1900-1919 | Media propaganda | Opium

1 JUNE

THE TIMES – HALTING THE OPIUM TRADE WOULD HARM OUR FINANCIAL INTERESTS

A gaunt looking opium smoker in China –
John Thomson – c. 1890s – via Wikimedia Commons.

[ 1 June 1906 ]

On 1 June 1906, an editorial in The Times strongly supported John Morley, India Secretary, who had cautioned parliament against any legal sanctions on Britain’s opium trade with China.  Since the early nineteenth century, the East India Company had overseen the cultivation of opium along the Ganges Valley, which had been exported in increasing quantities to China, with a devastating impact on the population. When the Chinese tried to hold back the flood of narcotics by seizing shipments, Britain had deployed its overwhelming military power to enforce ‘free trade’ in two ‘opium wars’ in 1839-42 and 1856-60.
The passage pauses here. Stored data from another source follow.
Surrogate-model predictions

surrogate r2SCAN+rVV10 gives a film of orthorhombic Co2Si (001) on orthorhombic Ba3P4 (010) (remark: this method failed a lab check: work of separation) an ideal work of separation of 1.58 J m⁻².
surrogate r2SCAN+rVV10 gives a film of orthorhombic Ta5B6 (010) on D03 Fe3Al (110) an ideal work of separation of 5.7 J m⁻².
surrogate r2SCAN+rVV10 predicts that a film of orthorhombic Sr2Nb2O7 (010) on tetragonal ZnSiAs2 (101) has an ideal work of separation of 0.48 J m⁻².
surrogate r2SCAN+rVV10 predicts that a film of orthorhombic CsO (011) on rock-salt MgO (100) has an ideal work of separation of 0.17 J m⁻².
surrogate r2SCAN+rVV10 gives a film of hexagonal C (0001) on cubic RbCaF3 (100) (remark: this method failed a lab check: work of separation) an ideal work of separation of 0.21 J m⁻².
surrogate r2SCAN+rVV10 predicts that P6222 NbGe2(10-11) on I4/mmm Ba2ZnN2(101) (remark: this method failed a lab check: work of separation) has an ideal work of separation of 0.89 J m⁻².
surrogate r2SCAN+rVV10 gives a film of hexagonal Ta4AlC3 (0001) on L21 Co2FeAl (110) an ideal work of separation of 4.93 J m⁻².
surrogate r2SCAN+rVV10 predicts that Pm-3m TmTl(111) on Pnnm PtGe2(101) has an ideal work of separation of 2.5 J m⁻².
surrogate r2SCAN+rVV10 predicts that a film of trigonal Ni2In3 (01-11) on rhombohedral CuGaO2 (01-12) (remark: this method failed a lab check: work of separation) has an ideal work of separation of 0.9 J m⁻².
surrogate r2SCAN+rVV10 gives a film of cubic K2O (111) on hexagonal BeO (10-10) an ideal work of separation of 0.4 J m⁻².
surrogate r2SCAN+rVV10 gives a film of monoclinic Ta2Se3 (10-1) on hcp Tl (10-11) an ideal work of separation of 0.61 J m⁻².
surrogate r2SCAN+rVV10 gives a film of defect chalcopyrite ZnIn2Se4 (100) on tetragonal ZnGeAs2 (100) an ideal work of separation of 1.35 J m⁻².
surrogate r2SCAN+rVV10 gives a film of hexagonal NbN (10-10) on TaN (11-20) [P-62m] an ideal work of separation of 2.69 J m⁻².
surrogate r2SCAN+rVV10 predicts that a film of orthorhombic KCuO2 (010) on cubic NaBr (100) has an ideal work of separation of 0.2 J m⁻².
surrogate r2SCAN+rVV10 gives F-43m ZnTe(100) on Pm-3m BaSnO3(100) an ideal work of separation of 1.11 J m⁻².
surrogate r2SCAN+rVV10 gives a film of orthorhombic HfSi2 (010) on A15 Nb3Au (100) an ideal work of separation of 4.79 J m⁻².
surrogate r2SCAN+rVV10 gives a film of orthorhombic RuB2 (001) on rock-salt LiF (100) (remark: this method failed a lab check: work of separation) an ideal work of separation of 0.97 J m⁻².
surrogate r2SCAN+rVV10 predicts that a film of rock-salt InTe (100) on cubic ZnSe2 (110) (remark: this method failed a lab check: work of separation) has an ideal work of separation of 0.61 J m⁻².
surrogate r2SCAN+rVV10 gives Pb(111) on MoB(112) (α-MoB structure) (remark: this method has passed no lab check, and failed one on pairs that react) an ideal work of separation of 1.73 J m⁻².
surrogate r2SCAN+rVV10 gives a film of tetragonal Co2B (101) on cubic MgAu (111) an ideal work of separation of 2.65 J m⁻².
surrogate r2SCAN+rVV10 gives a film of rhombohedral KErTe2 (10-14) on orthorhombic LaCrO3 (001) an ideal work of separation of 1.01 J m⁻².
surrogate r2SCAN+rVV10 gives a film of tetragonal PbTiO3 (100) on orthorhombic SrCaSn (100) an ideal work of separation of 1.33 J m⁻².
surrogate r2SCAN+rVV10 predicts that P-6m2 ZrTe(10-10) on Fm-3m TbN(100) (remark: this method failed a lab check: work of separation) has an ideal work of separation of 0.56 J m⁻².
surrogate r2SCAN+rVV10 gives a film of orthorhombic BaMgF4 (010) on rhombohedral SmSI (0001) an ideal work of separation of 0.24 J m⁻².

By the early twentieth century, there was growing public unease at the government’s continuing refusal to agree to any restrictions, despite a motion of the House of Commons, passed in 1891, declaring that ‘the system by which the Indian opium revenue is raised is morally indefensible’ and regardless of the numerous accounts of the trade’s harrowing impact.1  ‘Millions upon millions have been struck down by the plague’ noted the governor of Hunan province, who’s comments were cited in several leading British newspapers, adding that ‘in its swift, deadly course it is spreading devastation everywhere, wrecking the minds and eating away the strength and wealth of its victims.’2

The Times, widely seen as representing Britain’s business and political elite, was not so easily persuaded. It reminded readers that ‘the opium revenue is still a substantial sum, which we cannot suddenly withdraw without compensation,’ adding that, ‘we have to consider our responsibilities towards the opium growers in our own territory, and chief of all we have to consider what would be our responsibility towards the Indian Government, if, by a decision of Parliament, we were to wipe out three millions of its revenue…  These, then, are the obstacles – partly questions of broad imperial policy, partly financial difficulties of ways and means – which we are obliged to bear in mind when approaching a question that rightly arouses the sympathy of the humane.’3

Many other newspapers also supported the minister’s defence of Britain’s involvement in the narcotics trade. Typically, The Scotsman commented: ‘Mr Morley could not give the abolitionists what they wanted. He gave them what they did not want – instruction and prudent counsel.’4 However, a few newspapers did express the growing public sense of shame, including the Norfolk Eastern Daily Press which declared that ‘the traffic is so shameful, it so deeply stains the honour of the nation, that it would have been gratifying to find Mr. Morley making up his mind for the necessary sacrifice.’5

FOOTNOTES

  1. ‘The Story of a Crime: To-Day’s Opium Debate,’ The London Daily News, 30 May 1906, p. 6.
  2. Chang Chih-tung, the governor of Hunan cited in ‘Political Notes,’ The Times, 27 January 1901, p. 7 and in ‘The Story of a Crime: To-Day’s Opium Debate,’ the London Daily News, 30 May 1906, p. 6.
  3. Editorial, The Times, 1 June 1906, p. 9.
  4. Editorial, The Scotsman, 1 June 1906, p. 6.
  5. ‘Opium,’ The Norfolk Eastern Daily Press, 1 June 1906, p. 4.